The idea of merger comes into play when there are only limited ways in which to express an idea, then it is said that the idea and expression have "merged." When merger has occurred, either the work is not copyright eligible at all or the copyright is "thin" which means any copying has to be close to identical before it would be considered infringing. [2] An example of this is photos of useful articles or monuments. For instance, if I take a picture of the Statue of Liberty (monument) or a spoon (useful article), I cannot claim that any similar photo is infringing as there are only so many ways to depict such items.
If you are in a situation where you know you did not copy from the person accusing you and there are only so many ways in which to express the idea in the work at issue, this defense may be applicable.
First Sale Doctrine
The first sale doctrine, written into the Copyright Act, limits the right of distribution. Normally, only a copyright holder would have the right to sell or distribute their work to the public but the first sale doctrine limits this right. This doctrine is what allows all of us to sell our used books, artwork, DVDs, old records, etc. If you have legally obtained a copyrighted item, you are generally allowed to sell that item.
So, if you have received a copyright notice that is related to an item that you are simply reselling with no alterations, the first sale doctrine may cover that use.
De Minimus Use
De minimus is latin for "of minimum importance" or "trifling." In the copyright realm, it refers to copying that is so minor that the law offers no remedy for it. So, even if copying is admitted, in order to be actionable, that copying has to be substantial. If the "average audience would not recognize the appropriation" then it may de minimus. [3] For instance, this defense has been used successfully in situations where three notes of a song were copied [4] and where artwork appeared without permission on television shows but were not shown for very long or were barely observable. [5]

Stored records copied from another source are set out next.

Compound & System & Theory & Remark & Result \\
\hline
methyl-functionalized amorphous SiO$_{2}$ (model of SiOCH) with 2.8 Si-CH$_{3}$/nm² and 1.4 OH/nm² & H2O adsorbed on a full inhibitor layer of (dimethylamino)trimethylsilane (bound by SiMe3(NMe2) + H* → SiC3H9* + C2H7N; 0.7 per nm²), 1.45 nm² of surface per supercell & transition-state theory on r2SCAN+rVV10 & this method missed its lab check on layers' densities and losses; one patch of a glass that a learned potential made; the slab may have a lower form & molecular desorption activation energy from the local Arrhenius slope at 250 °C 0.23 eV; log10 of the prefactor of molecular desorption in s⁻¹ at 250 °C 14.4; 150 °C rate constant for desorption as the intact molecule, as log10(k/s⁻¹) 11.6; 250 °C rate constant for desorption as the intact molecule, as log10(k/s⁻¹) 12.2; 350 °C rate constant for desorption as the intact molecule, as log10(k/s⁻¹) 12.5; 450 °C rate constant for desorption as the intact molecule, as log10(k/s⁻¹) 12.7 \\
clean (110) facet of W & MoOF4 adsorbed on a full inhibitor layer of acetic acid (bound by AcOH → C2H3O2* + ½ H2; 7.4 per nm²), less one molecule per cell,, 1.48 nm² of surface per supercell & transition-state theory on r2SCAN+rVV10 & not checked against measurements; the inhibitors move aside, over an unknown barrier; with estimated vibrations & molecular desorption activation energy from the local Arrhenius slope at 400 °C 2.08 eV; log10 of the prefactor of molecular desorption in s⁻¹ at 400 °C 18.5; 250 °C rate constant for desorption as the intact molecule, as log10(k/s⁻¹) -1.5; 400 °C rate constant for desorption as the intact molecule, as log10(k/s⁻¹) 3.0; 550 °C rate constant for desorption as the intact molecule, as log10(k/s⁻¹) 5.8 \\
β-Si3N4(0001) with 6.0 OH and 6.0 NH per nm² & bis(acetylacetonato)dicarbonylruthenium adsorbed, 1.50 nm² cell & transition-state theory on HSE06-D3(BJ)//r2SCAN+rVV10 & not checked against measurements; the slab has a lower form & molecular desorption activation energy from the local Arrhenius slope at 250 °C 0.84 eV; 150 °C rate constant for desorption as the intact molecule, as log10(k/s⁻¹) 9.6; 250 °C rate constant for desorption as the intact molecule, as log10(k/s⁻¹) 11.5; 350 °C rate constant for desorption as the intact molecule, as log10(k/s⁻¹) 12.8 \\
bare Ru(0001) & bis(2,4-dimethylpentadienyl)ruthenium adsorbed on a full inhibitor layer of aniline (bound by aniline → C6H6N* + ½ H2; 1.9 per nm²), less one molecule per cell,, 1.57 nm² cell & transition-state theory on rev-vdW-DF2//r2SCAN+rVV10 & not checked against measurements; with estimated vibrations & molecular desorption activation energy from the local Arrhenius slope at 250 °C 2.30 eV; 150 °C rate constant for desorption as the intact molecule, as log10(k/s⁻¹) -7.7; 250 °C rate constant for desorption as the intact molecule, as log10(k/s⁻¹) -2.5; 350 °C rate constant for desorption as the intact molecule, as log10(k/s⁻¹) 1.1 \\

Calculated properties

According to PET-MAD-S 1.6 (machine-learned potential), a neutral gallium-on-phosphorus antisite (Ga_{P}) (site 2 of 2) in InGa7P2As6 (P1, #1) (supercell size: 32 atoms, reference: pure elements) has a defect formation enthalpy ΔH_f of 2.2 eV.
At the GGA-PBEsol level, Zr substituting for Nb (site 3 of 3) in CaNb3O8 (P1) (1 in 9) (remark: doubtful: it relaxed to a cell whose proportions differ from the given one's by over 8%) shows a substitution energy E_sub of -2.7 eV.
At the GGA-PBEsol level, the MnP-type RhAs(100) surface (8.4 Å thick film) shows a surface formation energy of 1.8 J m-2.
According to HSE, a neutral carbon interstitial defect (C_{i}) in Ti2In (P63/mmc, #194) (supercell of 36 atoms) has an electronic density of states near the Fermi level (within about 0.4 eV) of 0.694 states/eV per atom.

DFT results

Tl5I3Br2 [C2/m]
functional: r2SCAN+rVV10
Tl 6s orbital occupancy per atom: 2.0
centroid of the occupied Tl 6s PDOS (E_VBM = 0): -4.15 eV
Tl 6p orbital occupancy per atom: 0.9
I 5p orbital occupancy per atom: 5.2
centroid of the occupied I 5p PDOS (E_VBM = 0): -1.68 eV
Br 4p orbital occupancy per atom: 5.4

monoclinic Ir2RhLa6 [No. 15]
functional: DFT (r2SCAN)
La 5d orbital occupancy per atom: 2.0
band center ε_5d − EF of occupied La states: -2.02 eV
La 4f orbital occupancy per atom: 0.2
band center ε_4f − EF of occupied La states: -2.21 eV
Rh 4d orbital occupancy per atom: 8.4
band center ε_4d − EF of occupied Rh states: -2.63 eV

rhombohedral PuBiLi2O6 [No. 148]
functional: r2SCAN+U
Pu 5f orbital occupancy per atom: 4.7
centroid of the occupied Pu 5f PDOS (E_VBM = 0): -2.33 eV
O 2p orbital occupancy per atom: 4.7
centroid of the occupied O 2p PDOS (E_VBM = 0): -2.57 eV

triclinic LaBaF6 [No. 2]
functional: DFT (r2SCAN)
F 2p orbital occupancy per atom: 5.5
centroid of the occupied F 2p PDOS (E_VBM = 0): -1.24 eV

rhombohedral Bi2ScCa [No. 166]
functional: r2SCAN+rVV10
Sc 3d orbital occupancy per atom: 1.7
band center ε_3d − EF of occupied Sc states: -1.21 eV
Bi 6s orbital occupancy per atom: 1.8
band center ε_6s − EF of occupied Bi states: -10.11 eV
Bi 6p orbital occupancy per atom: 4.2
band center ε_6p − EF of occupied Bi states: -1.48 eV

cubic Al5Lu3O12 [No. 230]
functional: DFT (r2SCAN)
O 2p orbital occupancy per atom: 5.1
centroid of the occupied O 2p PDOS (E_VBM = 0): -2.21 eV

triclinic C14H14N2O4Zn [No. 2]
functional: r2SCAN+rVV10
C 2p orbital occupancy per atom: 2.7
centroid of the occupied C 2p PDOS (E_VBM = 0): -4.98 eV
O 2p orbital occupancy per atom: 4.8
centroid of the occupied O 2p PDOS (E_VBM = 0): -2.88 eV

orthorhombic CoLa5Sb2 [No. 55]
functional: r2SCAN+rVV10
Sb 5s orbital occupancy per atom: 1.5
band center ε_5s − EF of occupied Sb states: -9.30 eV
Sb 5p orbital occupancy per atom: 3.7
band center ε_5p − EF of occupied Sb states: -2.58 eV

NiRhPd4 [C2/m]
functional: DFT (r2SCAN)
Ni 3d orbital occupancy per atom: 8.6
band center ε_3d − EF of occupied Ni states: -2.37 eV
Rh 4d orbital occupancy per atom: 8.2
band center ε_4d − EF of occupied Rh states: -2.58 eV
Pd 4d orbital occupancy per atom: 9.3
band center ε_4d − EF of occupied Pd states: -2.87 eV

triclinic C13H22N2O [No. 2]
functional: r2SCAN+rVV10
N 2p orbital occupancy per atom: 3.9
centroid of the occupied N 2p PDOS (E_VBM = 0): -4.53 eV

Hf2PtAu3 [P4mm]
functional: DFT (r2SCAN)
Hf 5d orbital occupancy per atom: 3.1
band center ε_5d − EF of occupied Hf states: -3.42 eV
Pt 5d orbital occupancy per atom: 9.0
band center ε_5d − EF of occupied Pt states: -3.63 eV
Au 5d orbital occupancy per atom: 9.5
band center ε_5d − EF of occupied Au states: -5.55 eV

tetragonal Ga2RuMgBa [No. 123]
functional: DFT (r2SCAN)
Ga 4p orbital occupancy per atom: 2.4
band center ε_4p − EF of occupied Ga states: -2.29 eV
Computed values

compound	space group	theory	remark	ΔE_mix vs. P6̄2m Ca₃AuIn₃Ge₂ and P6̄2m Ca₃AuIn₃Si₂ [meV/atom]
Ca3AuIn3SiGe	P-6	optB86b-vdW	doubtful: it includes the strain energy of another functional's geometry	0.129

Computed values

At the DD-r2SCAN level, interstitial Ir in monoclinic HfO2 (P21/c) (in its lowest form at each charge) (remark: not checked against measurements) shows a minimum principal component of the elastic dipole tensor, charge state +1, Fermi level at the valence band maximum (positive for expansion) of 6.4 eV, a middle eigenvalue of the elastic dipole tensor, charge state +1, E$_{F}$ at the valence band maximum (positive for lattice expansion) of 13.1 eV and a maximum principal elastic dipole, charge +1, E$_{F}$ − E$_{VBM}$ = 0 (positive for expansion) of 22.6 eV.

I discuss a few more defenses in my book but these are the main ones. To have a defensible reason to file a counterclaim to a DMCA notice, you have to have a good faith belief that one of these defenses applies to your situation.
[1] Feist Publications, Inc. v. Rural Telephone Service Company, Inc., 499 U.S. 340, 345 (1991).
[2] Ets-Hokin v. Skyy Spirits, Inc., 225 F.3d 1068 (9th Cir. 2000).
[4] Id.
[5] Gayle v. Home Box Office, Inc., No. 1:17-cv-05867, mem. op. (S.D.N.Y., May 1, 2018); Sandoval v. New Line Cinema Corp., 147 F. 3d 215 (2nd Cir. 1998); Gottlieb Development LLC v. Paramount Pictures, 590 F. Supp. 2d 625 (S.D.N.Y. 2008).